Collaborative robotic arms in smart factories should ensure the safety and interactivity during their operation such as reaching and grasping objects. Especially, the advanced motion planner including the path planning and the motion control functions is essential for human-machine co-working. Since the traditional physics-based motion planning approaches require extreme computational resources to obtain near-optimal solutions, deep reinforcement learning algorithms have been actively adopted and have effectively solved the limitation. They, however, have the easy task preference problem, primarily taking the simpler ways for the more rewards, due to randomly training the agents how to reach the target points in the large-scale search spaces. Therefore, we propose a novel curriculum-based deep reinforcement learning framework that makes the agents learn the motion planning tasks in unbiased ways from the ones with the low complexities to the others with the high complexities.
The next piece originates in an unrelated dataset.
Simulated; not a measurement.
{"formula": "ScRu2Sn", "space_group": "P4/mmm", "property": "relaxed structure and formation energy", "method": {"name": "r²SCAN", "program": "dft", "known_error": "On alloys and other crystals with few anions or none in our tests, it missed measured formation enthalpies by 0.05 eV per atom and volumes by 1.5% on average. Its competing phases and elements may have used one too. Put on one zero, their energies agreed within 0.13 meV per atom in nine of ten, but about one magnetic run in fifty ended in another state."}, "notes": ["A learned potential took the relaxation's first steps, and DFT finished it. No distortion of lower symmetry was looked for, except any that an order of spins or orbitals brings, so the crystal may be unstable against one.", "The values with spin–orbit coupling rest on a further run, with no atom moved. All the others leave it out.", "The hull is built from a list of measured and predicted phases of these elements, in the same method. Most of those were relaxed by a learned potential and then loosely by DFT, which in a few left the potential's cell as it was.", "In our tests the cohesive energies of 22 transition metals missed by 0.4 eV per atom on average, and a compound carries its elements' errors in proportion.", "The states at the Fermi level are averaged over about 0.1 eV.", "The formation energy is relative to hcp Sc (ferromagnetic in r²SCAN, unlike the real metal; the moments lower that metal by about 40 meV per Sc atom), hcp Ru and grey Sn.", "r²SCAN puts grey tin, the reference for Sn, about 0.1 eV per atom too far below white tin, the metal (against the real difference in Mehl et al., arXiv:2010.07168). So a metal's formation energy can be about 0.1 eV too high for each Sn atom, as our fit to measured intermetallics also finds, with a wide scatter. That changes its energy above the hull only where elemental Sn is a competing phase."], "structure": {"cell": {"a": 4.465, "c": 3.245}, "sites": [["Sc", "1a", 0, 0, 0], ["Ru", "2e", 0, 0.5, 0.5], ["Sn", "1c", 0.5, 0.5, 0]], "relaxed_in": "r²SCAN", "before_relaxation": {"source": "a calculated one from the Open Quantum Materials Database", "space_group": "P4/mmm", "cell": {"a": 4.499, "c": 3.265}, "sites": [["Sc", "1a", 0, 0, 0], ["Ru", "2e", 0, 0.5, 0.5], ["Sn", "1c", 0.5, 0.5, 0]]}}, "values": {"formation_energy_eV_per_atom": -0.541, "energy_above_hull_meV_per_atom": 0, "cohesive_energy_eV_per_atom": 5.51, "band_gap_eV": 0.0, "states_at_fermi_level_per_eV_per_atom": 0.43, "unenhanced_sommerfeld_coefficient_mJ_per_K2_per_mol_of_atoms": 1.01, "density_g_per_cm3": 9.39, "volume_Å3_per_atom": 16.17, "magnetic_order": "none", "formation_energy_with_spin_orbit_eV_per_atom": -0.538, "band_gap_with_spin_orbit_eV": 0.0, "states_at_fermi_level_with_spin_orbit_per_eV_per_atom": 0.43, "dimensions_of_bonding": 3, "is_polar": false, "nearest_neighbours_Å": {"Ru–Sn": 2.76, "Sc–Ru": 2.76}, "neighbours": {"Sc": "8 Ru at 2.76 Å, 4 Sn at 3.16 Å and 2 Sc at 3.24 Å", "Ru": "4 Sc at 2.76 Å, 4 Sn at 2.76 Å and 6 Ru (4 at 3.16 and 2 at 3.24 Å)", "Sn": "8 Ru at 2.76 Å, 4 Sc at 3.16 Å and 2 Sn at 3.24 Å"}, "lowest_mixture_of_other_formulas": [{"formula": "ScRu3Sn2", "space_group": "P-3m1", "share_of_atoms": 0.5, "formation_energy_eV_per_atom": -0.445, "structure_is_by_analogy": true}, {"formula": "Sc2Ru3Sn", "space_group": "P-3m1", "share_of_atoms": 0.5, "formation_energy_eV_per_atom": -0.555, "structure_is_by_analogy": true}], "energy_above_that_mixture_meV_per_atom": -41}, "notes_on_the_results": {"notes": ["Another structure of this formula, one from the Materials Project in space group Fm-3m, lies 6 meV per atom above the crystal.", "No lower state came from starting with parallel spins."]}, "run_times": {"relaxation_and_ground_state": ["The learned potential PET-MAD, first guess at the structure, which DFT may not use (4 atoms): 13 s on 4 vCPUs (AMD EPYC).", "r²SCAN single point, 4 runs (4 atoms): from 6 s (504 k-points, light settings) to 10 s (504 k-points, spin-polarised, light settings) on 4 vCPUs (AMD EPYC), summing to 31 s.", "r²SCAN relaxation (4 atoms, 588 k-points, 5 steps): 12 s on 4 vCPUs (AMD EPYC).", "r²SCAN relaxation (4 atoms, 3,240 k-points, 5 steps): 11 s on 16 vCPUs (AMD EPYC).", "r²SCAN single point with band energies (4 atoms, 686 k-points, bands at 312 k-points): 15 s on 4 vCPUs (AMD EPYC).", "r²SCAN single point with density of states (4 atoms, 2,662 k-points): 14 s on 4 vCPUs (AMD EPYC).", "r²SCAN+SOC single point with density of states (4 atoms, 2,662 k-points): 13 s on 16 vCPUs (AMD EPYC).", "Together these used 12 vCPU-minutes."]}}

It uses the unsupervised learning algorithms to cluster the target points with the similar task complexities for generating the effective curriculum. In addition, the review and buffer flushing mechanisms are integrated into the framework to mitigate the catastrophic forgetting problem where the agent abruptly lose the previous learned knowledge upon learning new one in the curriculum. The evaluation results of the proposed framework show that the curriculum significantly enhances the success rate on the task with the highest complexity from 12% to 56% and the mechanisms improve the success rate on the tasks with the easier complexities from an average of 66% to 76.5%, despite requiring less training time.